EntityOrchestrator
koaning opened this issue · 3 comments
Let's say that we have a RegexEE and DIET in our pipeline. For the RegexEE to work we need to have a few labels with entities in our nlu data. This will also prompt DIET to pick those training examples which might lead to conflicts later.
We could add a component in our pipeline, say a EntityOrchestrator
that can pick up entity predictions in the NLU message like;
{ "text": "hello vincent",
"entities": [
{
"entity": "name",
"start": 6,
"end": 13,
"confidence_entity": 1,
"value": "vincent",
"extractor": "DIETEntityExtractor"
},{
"entity": "name",
"start": 6,
"end": 13,
"confidence_entity": 1,
"value": "vincent",
"extractor": "RegexEntityExtractor"
}
]
}
and can turn it into either.
Option 1: The entityextractor of choice.
The idea would be that you can configure a hierarchy/priority within entity extractors.
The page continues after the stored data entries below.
Formula & Space group & Method & Calculated bandgap [eV] \\
\hline
NbWSSe3 & P3m1 & HSE06+D3(BJ) & 0.00 \\
CdZn5S3Se3 & P3m1 & HLE17 & 2.22 \\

Computed values

tetragonal SiS2 (space group I-42d) | PBEsol+D3(BJ) | formation enthalpy -0.77 eV per atom; vs experiment: SiS2 (Ibam): formation enthalpy -250 kJ/mol (298 K, thermochemical tables)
We ran optB88-vdW//r²SCAN+rVV10 on the reaction N-H* + HfCl4 → N-HfCl3* + HCl at a full inhibitor layer of acetic acid (bound by AcOH + NH2* → C2H3O2* + NH3; 4.3 per nm²) on a-Si3N4 with 4.3 NH2/nm² and 4.3 NH/nm² (1.16 nm² periodic slab model) (remark: not checked against measurements; its edge-sharing tetrahedra may be unusually reactive; one patch of a glass that a learned potential made; the slab has a lower form) and found that its transition-state energy (relative to the separated reactants) is 0.35 eV, its activation barrier (from the adsorbed state) is 2.10 eV, its shift of the transition-state energy by the inhibitor (inhibited less uninhibited surface, each at its best site) is 1.57 eV, its reaction energy (from the separated reactants to the adsorbed products) is 0.29 eV and its reaction energy (from the separated reactants to the separated products) is 0.34 eV. We ran LDA on wurtzite GaN with Sr on 8.33% of the cation sites and Ge on 8.33% of the cation sites (stress-free, one quasi-random Ga40Sr4Ge4N48 cell, single domain) (remark: the same calculation in r2SCAN+rVV10 missed its lab check; the atoms moved further after the cell was relaxed, which leaves some stress) and found that its piezoelectric constant d33 is 4.5 pm/V, its piezoelectric constant d31 is -1.9 pm/V, its piezoelectric constant d15 is -4.6 pm/V and its piezoelectric constant d33,f of a clamped film (along c) is 3.35 pm/V. We ran optB88-vdW//rev-vdW-DF2 on the surface reaction CH2CHC(O)CHC* + O* ⟶ CHCHC(O)CHC* + OH* on the Ru(0001) slab (remark: the same calculation in rev-vdW-DF2 missed its lab check) and found that its activation barrier from the separately adsorbed reactants is 1.76 eV. When a substrate-free ZrO2 film with a thickness of 7 cation layers, cut parallel to the (100) plane of the polar Pca21 crystal (polar axis along c, clean surfaces) is calculated with r²SCAN+rVV10 (remark: not checked against measurements), the spacing between cation layers 1 and 2 (counted from the surface, mean of both faces) is 2.670 Å, the spacing between cation layers 2 and 3 (counted from the surface, mean of both faces) is 2.658 Å and the spacing between cation layers 3 and 4 (counted from the surface, mean of both faces) is 2.649 Å. When H/rutile-TiO2(110) (clean surface) (adsorbate surface density 0.87 × 10¹⁸ m⁻²) is calculated with rev-vdW-DF2//r²SCAN+rVV10 (remark: not checked against measurements; a self-trapped state could be lower; the gap nearly closes, so it's sensitive to the cell and method; depends on the slab's thickness), the adsorption energy (negative if bound) is -2.71 eV and the adsorption energy (against half a free H2 molecule) is -0.28 eV. We ran rev-vdW-DF2 on r²SCAN+rVV10 geometries on one Ne atom in non-crystalline HfSiO4 (remark: not checked against measurements; a learned potential made the glass; in some cells the top is approximate, as no saddle converged) and found that its barrier to permeation (highest point of the easiest path through the glass, relative to the free gas, median over 5 cells) is 0.94 eV and its barrier to diffusion (highest point of the easiest path through the glass, relative to the lowest site, median over 5 cells) is 0.98 eV. We ran r²SCAN + spin-orbit coupling on YCuPb (P63mc) (r2SCAN structure) and found that its mean Fermi velocity is 5.23 ×10⁵ m/s. When the reaction Mo(NtBu)2(NMe2)* + H2 → MoH(NtBu)(NHtBu)(NMe2)* on AlN(0001), with NH2 on three in four of the top Al atoms and NH3 on the rest, carrying the product of N-H* + Mo(NtBu)2(NMe2)2 → N-Mo(NtBu)2(NMe2)* + HNMe2 (surface cell area 1.00 nm², p = 10 Pa) is calculated with transition-state theory on ωB97M-V//r²SCAN+rVV10 (remark: not checked against measurements; the polar slab has an unscreened field; the precursor's own reaction is doubtful; with estimated vibrations), the log10 of the rate constant of the reaction from the adsorbed state in s⁻¹ (250 °C) is -11.1. When interstitial N in Al3Ir (P63/mmc) is calculated with LAK + defect scattering theory (remark: not checked against measurements; the lattice has imaginary phonons in one or more functionals; may not be converged with the cell's size), the residual resistivity in the dilute limit (averaged over directions) is 34.9 μΩ cm per at.%. When B on Si's site next to F on C's site in 4H-SiC (P63mc) (4H polytype, charge 0, Cs symmetry, local vibrational mode: the 2nd highest of 2, mainly a stretch of Si-F, in a phonon gap) is calculated with r²SCAN, the share of the mode's kinetic energy (on a nearby C) is 0.27, the share of the mode's kinetic energy (on the defect's F) is 0.18, the share of the mode's kinetic energy (on a Si 1.64 Å from the defect's F) is 0.12, the share of the mode's kinetic energy (on a C 1.64 Å from the defect's B, the higher in share of 2 such) is 0.05, the share of the mode's kinetic energy (on a C 1.64 Å from the defect's B, the lower in share of 2 such) is 0.05 and the share of the mode's kinetic energy (on a C 1.66 Å from the defect's B) is 0.04. When the gas-phase reaction e + MoOCl → MoCl + O⁺ + 2e is calculated with B2GP-PLYP-D3(BJ)//ωB97X-D3(BJ) (remark: not checked against measurements), the thermochemical threshold energy at 0 K is 20.05 eV. We ran r²SCAN on V_O with added N near the a-HfO2/a-InGaZn4O7 interface (2.7 Å deep in a-InGaZn4O7, measured from interface 1) (remark: one site in one model; not checked against measurements) and found that its binding energy (positive if bound) relative to a free N atom (charge +1 before and after) is 3.55 eV and its binding energy (positive if bound) relative to a free N atom (charge 0 before and after) is 4.34 eV. We ran binary-encounter-Bethe (BEB) theory on Hartree-Fock orbitals with an ωB97M-V threshold on gaseous TaCl4(NH2) (name: amidotetrachlorotantalum) (remark: not checked against measurements; Hartree-Fock's electronic state may differ from DFT's) and found that its total electron-impact ionization cross section at 100 eV is 17.4 Å², its total electron-impact ionization cross section at 200 eV is 13.7 Å², its total electron-impact ionization cross section at 500 eV is 7.99 Å² and its total electron-impact ionization cross section at 1000 eV is 4.83 Å². We ran r²SCAN+rVV10 on rock salt-type AlN:Zn,Ti (25% Zn, 25% Ti, relative to all cations) (cell and ions relaxed to zero stress, single Al24Zn12Ti12N48 SQS cell) and found that its effective coordination number of Al is 5.8, its mean bond length of Al is 2.043 Å, its effective coordination number of Ti is 5.7, its mean bond length of Ti is 2.053 Å, its effective coordination number of Zn is 5.9 and its mean bond length of Zn is 2.155 Å. When a Ga atom (bonded to 5 O; to 4 O without the defect; 3.65 Å from the defect) at an O vacancy holding one H (charge -1; as H on metal; the missing O was bonded to 1 In, 1 Ga and 2 Zn; nearest metals Ga at 1.2 Å, Ga at 1.7 Å, Ga at 2.8 Å, Zn at 3.0 Å and In at 3.3 Å) in non-crystalline InGaZnO4 formed by cooling at 3 kelvin per picosecond is calculated with HSE06 on r²SCAN geometries (remark: such values missed their lab check; a learned potential made the glass; it may ionize in a larger cell; metals trap two of the electrons, and in HSE06 such forms are almost never as stable as charge +1), the quadrupole coupling C_Q of ⁷¹Ga is 18.6 MHz. When the etch step (*Br)2(*O)2HfBr2 → the surface without it + HfBr4(g) (HfBr4 leaving; once the site has reacted with 4 HBr) on uncovered amorphous HfO2 surface (in-plane supercell area: 1.19 nm2) is calculated with rev-vdW-DF2//r²SCAN+rVV10 (remark: not checked against measurements; it's only for a move to another site; one patch of a glass that a learned potential made), the reaction energy (to the adsorbed products, before desorption) is 0.20 eV. We ran r²SCAN + Boltzmann transport on LuRh3B2 (P6/mmm, no. 191) (remark: this method missed its lab check; the mean free path is too short for Boltzmann transport to be reliable) and found that its electron mean free path at 295 K, as ρλ over the phonon-limited resistivity (along a) is 3.57 nm, its electron mean free path at 295 K, as ρλ over the phonon-limited resistivity (along c) is 3.58 nm, its current-weighted electron mean free path at 295 K (along a) is 4.66 nm and its current-weighted electron mean free path at 295 K (along c) is 4.69 nm. When β-Ga2O3 (C2/m) with 4.17% Hf occupancy of the Ga sublattice (N_Hf = 1.6×10²¹ cm⁻³) (dopants: neutral and periodic, site neighbors: 6 O, lattice: undoped r2SCAN, site symmetry: m, SOC: off) is calculated with LAK on r²SCAN geometries (remark: not checked against measurements), the number of free electrons per dopant is 1. When an isolated neutral Sc–Tc atom pair (unrestricted formalism, lowest electronic state obtained) is calculated with scalar-relativistic r²SCAN, the expectation value of S² (0.25 Å apart) is 2.04, the expectation value of S² (0.3 Å apart) is 2.05, the expectation value of S² (0.35 Å apart) is 6.01, the expectation value of S² (0.4 Å apart) is 6.01, the expectation value of S² (0.45 Å apart) is 0.00 and the expectation value of S² (0.5 Å apart) is 0.00. We ran r²SCAN ΔSCF on r²SCAN+rVV10 geometries on a surface Ti atom (bonded to 5 N, and to 2 N of the adsorbate; 0.2 Å above the adsorbate-free surface's top heavy atom) beside intact adsorbed N2O on bare (100) face of TiN (adsorbed at a surface density of 0.86 × 10¹⁴ per cm²) (remark: its lab check passed, but had no case like this; its calibration, in a metal, may not carry over; at best metastable, as a reacted form is lower) and found that its core-level Ti 2p3/2 binding energy (from the Fermi level, calibrated to one measured line) is 455.08 eV. We ran rev-vdW-DF2 on the CF3C(O)CC(O)CF(O)O adsorbate on Cu(111) and found that its net Bader charge on the adsorbate is -2.16 e, its work function change on adsorption (one adsorbate per 1.41 nm²) is 1.01 eV and its highest harmonic wavenumber of the adsorbate is 1681 cm-1. We ran RPBE ΔSCF on r²SCAN+rVV10 geometries on an O atom (bonded to Ru, and to 3 Mo of the surface; one of 3 alike) of intact adsorbed RuO4 on Mo(110)-(2×1)-O (θ = 1/2, 3-fold hollow sites) (adsorbed at a surface density of 0.89 × 10¹⁴ per cm²) (remark: not checked against measurements; partly dissociated, with a bond stretched by over 18%; at best metastable, as a reacted form is lower; a bond of the surface opens) and found that its core-level O 1s binding-energy shift (relative to O bonded to Ru in gaseous RuO4, after adding the adsorbate-free surface's work function) is -3.60 eV. When the gas-phase reaction VO(NH2)3 → VO(NH2)2 + NH2 is calculated with r²SCAN-D4//PBE0-D3(BJ) (remark: not checked against measurements), the bond dissociation enthalpy at 298 K is 315.3 kJ/mol. When an isolated neutral Ni–Rh atom pair (unrestricted formalism, lowest electronic state obtained) is calculated with scalar-relativistic LDA (remark: unlike r2SCAN's), the net number of unpaired spins (1 Å apart) is 1 and the net number of unpaired spins (1.1 Å apart) is 1.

{ "text": "hello vincent",
"entities": [{
"entity": "name",
"start": 6,
"end": 13,
"confidence_entity": 1,
"value": "vincent",
"extractor": "RegexEntityExtractor"
}
]
}
To get this to work you'd like need to configure something like;
pipeline:
- name: EntityOrchestrator
priority:
name: RegexEntityExtractor #all names can only be detected by RegexEntityExtractor
date: DucklingEntityExtractor #all dates can only be detected by DucklingEntityExtractor
Option 2: Override and Pick.
We could also just fold detected entities together.
{ "text": "hello vincent",
"entities": [
{
"entity": "name",
"start": 6,
"end": 13,
"confidence_entity": 1,
"value": "vincent",
"extractor": "EntityOrchestrator"
}
]
}
To get this to work you'd like need to configure something like;
pipeline:
- name: EntityOrchestrator
priority:
- RegexEntityExtractor
- DucklingEntityExtractor
- DietClassifierEntityExtractor
We could also implement both options, but a component that helps in this space would be appreciated.
Hi Vincent,
I suppose we need to be careful here with synonyms too, right? As I could use lookups and synonyms - lookups use Regex whilst synonyms use DIET. So using your example above, I think that would work, right? Regex would pick up the list and Diet would pick up the synonyms.
I know it's more work (a lot more probably), would be great if this could be an "intent" level option where you define which EE to use on a per intent level? I've not really thought this out much though! However for my use case, I think either of the approaches above would work.
Mark
@pomegran that's definitely an edge case that we need to double-check with a unit-test yeah. I think we can still make it work, but we gotta be careful.
Just so I understand your 'intent' concern. Are you mentioning this because you'd only like to use this feature inside of a form? Why only check for multiple entities in specific intents?
Hey Vincent.
As I said, I've not really thought it out too much - was just thinking out loud with other approaches. All the work I have done so far has been done with "forms" where I have created my own validation logic i.e. I can pick the entity extractor I want in code. I was just thinking about stories and how I could pick up the right entity (as I fell at the first hurdle due to overlapping entities).
So please take my comment with a pinch of salt. Your approach would allow me to use stories and simplify my form slot validation code :-)